Brief: The output is to match the entries below character for character.

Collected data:
▬▬▬▬▬▬▬▬▬▬

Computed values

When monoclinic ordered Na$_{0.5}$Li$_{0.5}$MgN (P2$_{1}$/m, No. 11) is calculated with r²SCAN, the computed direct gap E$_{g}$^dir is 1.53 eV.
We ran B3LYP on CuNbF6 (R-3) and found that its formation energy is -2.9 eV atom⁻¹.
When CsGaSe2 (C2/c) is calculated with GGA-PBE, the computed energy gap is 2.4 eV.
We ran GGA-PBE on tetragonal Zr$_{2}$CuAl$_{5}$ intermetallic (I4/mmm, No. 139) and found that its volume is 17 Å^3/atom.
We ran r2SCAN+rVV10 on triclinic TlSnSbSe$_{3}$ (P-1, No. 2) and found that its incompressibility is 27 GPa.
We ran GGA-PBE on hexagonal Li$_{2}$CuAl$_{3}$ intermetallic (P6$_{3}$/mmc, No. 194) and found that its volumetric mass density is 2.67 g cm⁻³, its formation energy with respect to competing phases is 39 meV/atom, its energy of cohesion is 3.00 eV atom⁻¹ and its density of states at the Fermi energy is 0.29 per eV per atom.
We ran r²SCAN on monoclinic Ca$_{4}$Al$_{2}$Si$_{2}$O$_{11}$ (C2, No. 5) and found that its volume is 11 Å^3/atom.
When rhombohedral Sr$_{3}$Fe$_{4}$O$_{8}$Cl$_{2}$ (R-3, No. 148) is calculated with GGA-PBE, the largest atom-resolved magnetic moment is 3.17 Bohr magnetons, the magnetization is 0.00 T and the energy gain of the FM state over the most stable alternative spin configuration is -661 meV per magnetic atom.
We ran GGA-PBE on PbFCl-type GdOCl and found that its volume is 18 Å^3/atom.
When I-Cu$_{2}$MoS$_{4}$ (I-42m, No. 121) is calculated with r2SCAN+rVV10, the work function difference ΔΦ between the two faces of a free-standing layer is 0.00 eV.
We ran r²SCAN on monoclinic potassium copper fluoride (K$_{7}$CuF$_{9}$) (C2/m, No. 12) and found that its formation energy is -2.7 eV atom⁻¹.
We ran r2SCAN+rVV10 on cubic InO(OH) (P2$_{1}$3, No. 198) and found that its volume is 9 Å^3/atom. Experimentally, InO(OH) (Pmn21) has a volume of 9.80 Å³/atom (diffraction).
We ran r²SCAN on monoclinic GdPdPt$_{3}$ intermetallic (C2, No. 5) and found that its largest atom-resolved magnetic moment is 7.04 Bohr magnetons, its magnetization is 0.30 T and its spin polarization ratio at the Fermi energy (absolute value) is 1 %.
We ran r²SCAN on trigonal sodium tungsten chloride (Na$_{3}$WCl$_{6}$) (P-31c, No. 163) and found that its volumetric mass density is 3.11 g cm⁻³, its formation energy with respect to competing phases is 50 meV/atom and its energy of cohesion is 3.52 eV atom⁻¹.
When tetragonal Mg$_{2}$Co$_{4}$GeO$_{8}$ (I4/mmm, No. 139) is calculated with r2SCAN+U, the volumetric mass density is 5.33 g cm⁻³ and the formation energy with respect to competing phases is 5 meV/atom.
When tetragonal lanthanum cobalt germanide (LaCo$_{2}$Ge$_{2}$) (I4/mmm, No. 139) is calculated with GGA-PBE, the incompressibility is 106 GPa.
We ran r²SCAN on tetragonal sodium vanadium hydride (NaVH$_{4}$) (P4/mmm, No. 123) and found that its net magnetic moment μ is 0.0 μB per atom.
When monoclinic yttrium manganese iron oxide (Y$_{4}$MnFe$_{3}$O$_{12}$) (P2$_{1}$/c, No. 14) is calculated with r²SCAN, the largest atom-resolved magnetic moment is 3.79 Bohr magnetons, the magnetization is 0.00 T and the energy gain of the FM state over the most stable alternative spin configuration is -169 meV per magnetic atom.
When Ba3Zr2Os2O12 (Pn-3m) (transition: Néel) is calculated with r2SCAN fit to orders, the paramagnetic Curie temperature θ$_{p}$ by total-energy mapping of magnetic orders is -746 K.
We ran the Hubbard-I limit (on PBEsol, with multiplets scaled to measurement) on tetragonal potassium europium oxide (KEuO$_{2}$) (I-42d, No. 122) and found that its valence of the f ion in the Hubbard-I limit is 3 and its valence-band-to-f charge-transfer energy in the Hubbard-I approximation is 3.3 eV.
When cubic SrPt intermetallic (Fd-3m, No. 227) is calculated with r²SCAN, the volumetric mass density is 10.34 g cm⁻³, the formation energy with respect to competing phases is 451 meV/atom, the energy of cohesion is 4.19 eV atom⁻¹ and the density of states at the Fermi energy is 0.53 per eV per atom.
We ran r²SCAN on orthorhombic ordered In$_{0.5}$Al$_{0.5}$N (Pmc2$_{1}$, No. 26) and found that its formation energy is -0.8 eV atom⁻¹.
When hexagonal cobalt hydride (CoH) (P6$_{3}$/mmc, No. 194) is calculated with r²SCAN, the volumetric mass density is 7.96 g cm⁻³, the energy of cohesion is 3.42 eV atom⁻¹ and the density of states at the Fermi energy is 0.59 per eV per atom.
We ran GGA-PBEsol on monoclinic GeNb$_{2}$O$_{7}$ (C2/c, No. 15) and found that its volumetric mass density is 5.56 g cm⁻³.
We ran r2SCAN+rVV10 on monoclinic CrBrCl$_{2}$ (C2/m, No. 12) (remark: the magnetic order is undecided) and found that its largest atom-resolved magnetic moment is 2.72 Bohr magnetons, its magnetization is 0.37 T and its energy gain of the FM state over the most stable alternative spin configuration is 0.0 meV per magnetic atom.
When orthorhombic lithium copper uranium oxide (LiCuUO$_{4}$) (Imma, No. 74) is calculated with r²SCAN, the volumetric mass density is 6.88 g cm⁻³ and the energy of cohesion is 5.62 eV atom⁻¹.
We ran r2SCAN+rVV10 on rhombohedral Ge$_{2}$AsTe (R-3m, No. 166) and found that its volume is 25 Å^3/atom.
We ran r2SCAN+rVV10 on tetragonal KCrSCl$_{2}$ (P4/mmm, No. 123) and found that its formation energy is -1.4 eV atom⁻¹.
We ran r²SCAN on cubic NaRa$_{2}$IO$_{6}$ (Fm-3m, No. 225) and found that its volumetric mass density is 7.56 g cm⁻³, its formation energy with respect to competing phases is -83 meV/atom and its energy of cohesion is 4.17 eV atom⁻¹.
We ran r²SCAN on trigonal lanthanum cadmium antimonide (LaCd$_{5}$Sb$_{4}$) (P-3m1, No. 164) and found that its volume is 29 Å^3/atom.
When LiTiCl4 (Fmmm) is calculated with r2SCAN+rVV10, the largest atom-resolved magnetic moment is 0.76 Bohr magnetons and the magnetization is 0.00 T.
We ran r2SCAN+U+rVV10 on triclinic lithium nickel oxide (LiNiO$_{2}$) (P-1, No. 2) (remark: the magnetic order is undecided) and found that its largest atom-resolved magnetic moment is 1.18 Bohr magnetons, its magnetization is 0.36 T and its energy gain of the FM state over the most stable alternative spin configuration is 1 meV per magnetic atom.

▬▬▬▬▬▬▬▬▬▬

Result of this exercise:
Computed values

When monoclinic ordered Na$_{0.5}$Li$_{0.5}$MgN (P2$_{1}$/m, No. 11) is calculated with r²SCAN, the computed direct gap E$_{g}$^dir is 1.53 eV.
We ran B3LYP on CuNbF6 (R-3) and found that its formation energy is -2.9 eV atom⁻¹.
When CsGaSe2 (C2/c) is calculated with GGA-PBE, the computed energy gap is 2.4 eV.
We ran GGA-PBE on tetragonal Zr$_{2}$CuAl$_{5}$ intermetallic (I4/mmm, No. 139) and found that its volume is 17 Å^3/atom.
We ran r2SCAN+rVV10 on triclinic TlSnSbSe$_{3}$ (P-1, No. 2) and found that its incompressibility is 27 GPa.
We ran GGA-PBE on hexagonal Li$_{2}$CuAl$_{3}$ intermetallic (P6$_{3}$/mmc, No. 194) and found that its volumetric mass density is 2.67 g cm⁻³, its formation energy with respect to competing phases is 39 meV/atom, its energy of cohesion is 3.00 eV atom⁻¹ and its density of states at the Fermi energy is 0.29 per eV per atom.
We ran r²SCAN on monoclinic Ca$_{4}$Al$_{2}$Si$_{2}$O$_{11}$ (C2, No. 5) and found that its volume is 11 Å^3/atom.
When rhombohedral Sr$_{3}$Fe$_{4}$O$_{8}$Cl$_{2}$ (R-3, No. 148) is calculated with GGA-PBE, the largest atom-resolved magnetic moment is 3.17 Bohr magnetons, the magnetization is 0.00 T and the energy gain of the FM state over the most stable alternative spin configuration is -661 meV per magnetic atom.
We ran GGA-PBE on PbFCl-type GdOCl and found that its volume is 18 Å^3/atom.
When I-Cu$_{2}$MoS$_{4}$ (I-42m, No. 121) is calculated with r2SCAN+rVV10, the work function difference ΔΦ between the two faces of a free-standing layer is 0.00 eV.
We ran r²SCAN on monoclinic potassium copper fluoride (K$_{7}$CuF$_{9}$) (C2/m, No. 12) and found that its formation energy is -2.7 eV atom⁻¹.
We ran r2SCAN+rVV10 on cubic InO(OH) (P2$_{1}$3, No. 198) and found that its volume is 9 Å^3/atom. Experimentally, InO(OH) (Pmn21) has a volume of 9.80 Å³/atom (diffraction).
We ran r²SCAN on monoclinic GdPdPt$_{3}$ intermetallic (C2, No. 5) and found that its largest atom-resolved magnetic moment is 7.04 Bohr magnetons, its magnetization is 0.30 T and its spin polarization ratio at the Fermi energy (absolute value) is 1 %.
We ran r²SCAN on trigonal sodium tungsten chloride (Na$_{3}$WCl$_{6}$) (P-31c, No. 163) and found that its volumetric mass density is 3.11 g cm⁻³, its formation energy with respect to competing phases is 50 meV/atom and its energy of cohesion is 3.52 eV atom⁻¹.
When tetragonal Mg$_{2}$Co$_{4}$GeO$_{8}$ (I4/mmm, No. 139) is calculated with r2SCAN+U, the volumetric mass density is 5.33 g cm⁻³ and the formation energy with respect to competing phases is 5 meV/atom.
When tetragonal lanthanum cobalt germanide (LaCo$_{2}$Ge$_{2}$) (I4/mmm, No. 139) is calculated with GGA-PBE, the incompressibility is 106 GPa.
We ran r²SCAN on tetragonal sodium vanadium hydride (NaVH$_{4}$) (P4/mmm, No. 123) and found that its net magnetic moment μ is 0.0 μB per atom.
When monoclinic yttrium manganese iron oxide (Y$_{4}$MnFe$_{3}$O$_{12}$) (P2$_{1}$/c, No. 14) is calculated with r²SCAN, the largest atom-resolved magnetic moment is 3.79 Bohr magnetons, the magnetization is 0.00 T and the energy gain of the FM state over the most stable alternative spin configuration is -169 meV per magnetic atom.
When Ba3Zr2Os2O12 (Pn-3m) (transition: Néel) is calculated with r2SCAN fit to orders, the paramagnetic Curie temperature θ$_{p}$ by total-energy mapping of magnetic orders is -746 K.
We ran the Hubbard-I limit (on PBEsol, with multiplets scaled to measurement) on tetragonal potassium europium oxide (KEuO$_{2}$) (I-42d, No. 122) and found that its valence of the f ion in the Hubbard-I limit is 3 and its valence-band-to-f charge-transfer energy in the Hubbard-I approximation is 3.3 eV.
When cubic SrPt intermetallic (Fd-3m, No. 227) is calculated with r²SCAN, the volumetric mass density is 10.34 g cm⁻³, the formation energy with respect to competing phases is 451 meV/atom, the energy of cohesion is 4.19 eV atom⁻¹ and the density of states at the Fermi energy is 0.53 per eV per atom.
We ran r²SCAN on orthorhombic ordered In$_{0.5}$Al$_{0.5}$N (Pmc2$_{1}$, No. 26) and found that its formation energy is -0.8 eV atom⁻¹.
When hexagonal cobalt hydride (CoH) (P6$_{3}$/mmc, No. 194) is calculated with r²SCAN, the volumetric mass density is 7.96 g cm⁻³, the energy of cohesion is 3.42 eV atom⁻¹ and the density of states at the Fermi energy is 0.59 per eV per atom.
We ran GGA-PBEsol on monoclinic GeNb$_{2}$O$_{7}$ (C2/c, No. 15) and found that its volumetric mass density is 5.56 g cm⁻³.
We ran r2SCAN+rVV10 on monoclinic CrBrCl$_{2}$ (C2/m, No. 12) (remark: the magnetic order is undecided) and found that its largest atom-resolved magnetic moment is 2.72 Bohr magnetons, its magnetization is 0.37 T and its energy gain of the FM state over the most stable alternative spin configuration is 0.0 meV per magnetic atom.
When orthorhombic lithium copper uranium oxide (LiCuUO$_{4}$) (Imma, No. 74) is calculated with r²SCAN, the volumetric mass density is 6.88 g cm⁻³ and the energy of cohesion is 5.62 eV atom⁻¹.
We ran r2SCAN+rVV10 on rhombohedral Ge$_{2}$AsTe (R-3m, No. 166) and found that its volume is 25 Å^3/atom.
We ran r2SCAN+rVV10 on tetragonal KCrSCl$_{2}$ (P4/mmm, No. 123) and found that its formation energy is -1.4 eV atom⁻¹.
We ran r²SCAN on cubic NaRa$_{2}$IO$_{6}$ (Fm-3m, No. 225) and found that its volumetric mass density is 7.56 g cm⁻³, its formation energy with respect to competing phases is -83 meV/atom and its energy of cohesion is 4.17 eV atom⁻¹.
We ran r²SCAN on trigonal lanthanum cadmium antimonide (LaCd$_{5}$Sb$_{4}$) (P-3m1, No. 164) and found that its volume is 29 Å^3/atom.
When LiTiCl4 (Fmmm) is calculated with r2SCAN+rVV10, the largest atom-resolved magnetic moment is 0.76 Bohr magnetons and the magnetization is 0.00 T.
We ran r2SCAN+U+rVV10 on triclinic lithium nickel oxide (LiNiO$_{2}$) (P-1, No. 2) (remark: the magnetic order is undecided) and found that its largest atom-resolved magnetic moment is 1.18 Bohr magnetons, its magnetization is 0.36 T and its energy gain of the FM state over the most stable alternative spin configuration is 1 meV per magnetic atom.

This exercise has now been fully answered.